A stone monument of the Ten Commandments that sits on a street behind the U.S. Supreme Court in Washington and was the subject of controversy in the past has been toppled by vandals.
The early efforts of Reverend Robert Schenck, who heads Faith in Action, as well as the importance of the Ten Commandments to the organization's mission were chronicled by Max Blumenthal at the Washington Monthly back in October of 2003.
God's Country: Lobbying for a theocracy, one member of Congress at a time.
Fittingly, the most visible manifestation of Schenck's influence are the small, polished stone plaques, inscribed with the Ten Commandments, that he has distributed to more than 400 politicians in Washington and across the country. They include Rep. Tom Delay (R-Texas)--"His response was extremely positive"--Sen. Joseph Lieberman (D-Conn.) and Bush's "Ambassador for Religious Liberty," John V. Hanford, who hand-delivered Schenck's plaque to the president. Schenck asks those who accept the plaque to "display it and obey it," suggesting that in their acceptance, they pledge to work toward a government rooted in Mosaic moral law and "Judeo-Christian ethics." And with so many lawmakers already displaying their plaques, Schenck is optimistic that as his new movement increases its activity and gathers support, his influence in Washington will help release a wave of Christian fervor upon the seats of power nationwide. "We have the president, both leaders of Congress, Hastert and Delay, all of whom share what I would call an orthodox Christian worldview. All of them display the Ten Commandments," he told me. "That's something we dare not take lightly."

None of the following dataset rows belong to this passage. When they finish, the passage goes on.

First-principles data

Within BLYP, WC-type RuB is found to have a DOS near E$_F$ (about ±0.2 eV) of 0.320 states/eV per atom and an average Fermi velocity of 6.042 10⁵ m/s.
AlGa$_3$P$_2$Sb$_2$ [Amm2] was studied in DFT-r2SCAN, where its density equals 4.608 g/cm^3, its mean NN distance equals 2.468 Å, its cell parameter a equals 4.099 Å, its lattice parameter b equals 8.189 Å, its cell parameter along the c axis equals 11.63 Å and its Sb-site bond length averaged over the 4 nearest neighbours equals 2.604 Å.
PtNi$_3$Fe$_2$ [P4/mmm] was studied in DFT-PBEsol, where its net magnetic moment μ equals 1.23 Bohr magnetons per atom.
Ni$_3$Si [Pm$\bar{3}$m] (uniaxial strain ∥ [110]: -1%) was studied in GFN1-xTB (tight binding), where its lowest Γ-point phonon frequency excluding acoustic modes (imaginary reported as negative) equals -48.82 cm-1.
Within DFT-PBEsol, Cd$_2$Sn$_2$SeTe$_3$ [Pm] (remark: doubtful) is found to have a static ε$_r$ of 22.6.
InHf$_3$N [Pm$\bar{3}$m] was studied in MACE-MPA-0 (machine-learned potential) (remark: without LO-TO splitting), where its highest optical phonon frequency at Γ equals 331 cm-1.
AlB$_5$P$_5$As [Pm] (uniaxial strain ∥ [010]: +2%) was studied in rMS-RPBEl, where its average volume per atom equals 13.7 Å^3/atom.
SnTi$_3$O$_8$ [Immm] was studied in DFT-r2SCAN, where its ⟨ε$_∞$⟩ equals 6.091 and its long-wavelength refractive index n$_∞$ averaged over polarisation directions equals 2.468.
CaH$_2$ [P4$_2$/mnm] was studied in DFT-r2SCAN, where its formation energy equals -0.55 eV/atom. Measurements on CaH2 (Pnma) find a formation enthalpy of -192.5 kJ/mol (combustion or solution calorimetry).
Within SevenNet-l3i5 (machine-learned potential), Al$_2$NbTi$_5$C$_4$ [P3m1] (remark: without LO-TO splitting) is found to have a highest optical phonon frequency at Γ of 683 cm-1.
Within DFT-PBEsol, Cd$_2$RbBO$_3$Cl$_2$ [R32] is found to have an electron effective mass m* of 0.51 m₀.
AlGaNAs [Cc] was studied in DFT-r2SCAN, where its formation energy equals -0.65 eV/atom.
Within PET-OMat-S (machine-learned potential), GaCu$_5$ [Cmmm] (ε$_{biax}$ = +1% in the (001) plane) is found to have an average volume per atom of 12.4 Å^3/atom.
NiCu [I41/amd] was studied in DFT-r2SCAN, where its 300 K lattice-scattering resistivity in the basal plane equals 5.843 micro-ohm cm, its phonon resistivity ρ$_{ph}$ parallel to c at room temperature equals 8.628 micro-ohm cm, its λ$_{ep}$ equals 0.094 and its mean free path l$_e$ of conduction electrons at room temperature equals 21.69 nm.
Al3P2Sb [P-4m2] was studied in DFT-r2SCAN (remark: without LO-TO splitting), where its highest optical phonon frequency at Γ equals 446 cm-1.
Ti$_2$ZrHfS$_8$ [P3m1] (uniaxial strain ∥ [11$\bar{2}$0]: -2%) was studied in MACE-MPA-0+D3(BJ) (machine-learned potential), where its total energy per atom referenced to zero strain equals 3.728 meV/atom and its uniaxial tensile stress (negative in compression) equals -2.959 GPa.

The Wikipedia entry for Schenck and Faith in Action also mentions the monument itself. Given its significance, the fact that its presence was widely known in political circles and that, as the AP story pointed out, it required significant effort to deface the monument, rendering the Ten Commandments un-view-able, it's most likely vandalism by atheists and or members of the politically active secular Left.
A notable feature of the ministry office is a granite sculpture depicting the Ten Commandments displayed in the building’s front garden. On Memorial Day in 2006, the monument was placed in the front of the building, readily noticeable from the street.
Ten Commandments Project
Created in 1995, Faith and Action’s Ten Commandments Project has given over 400 plaques of the Ten Commandments to members of Congress and other highly placed officials, including former presidents Clinton and Bush. Special delegations made up of clergy and lay people make the presentations during ceremonies held in the recipients’ offices. The agenda includes a short speech which describes religion as the foundational basis of morality and law, a reading of the Commandments in their entirety, and prayers. The official is then given an inscribed wooden plaque on which is mounted two stone polymer tablets containing a summary of the Ten Commandments. Recipients are urged to “display and obey” the Ten Commandments. Schenck chose to promote the Ten Commandments because he believes that they have a universal and enduring nature and that they are fundamental to morality.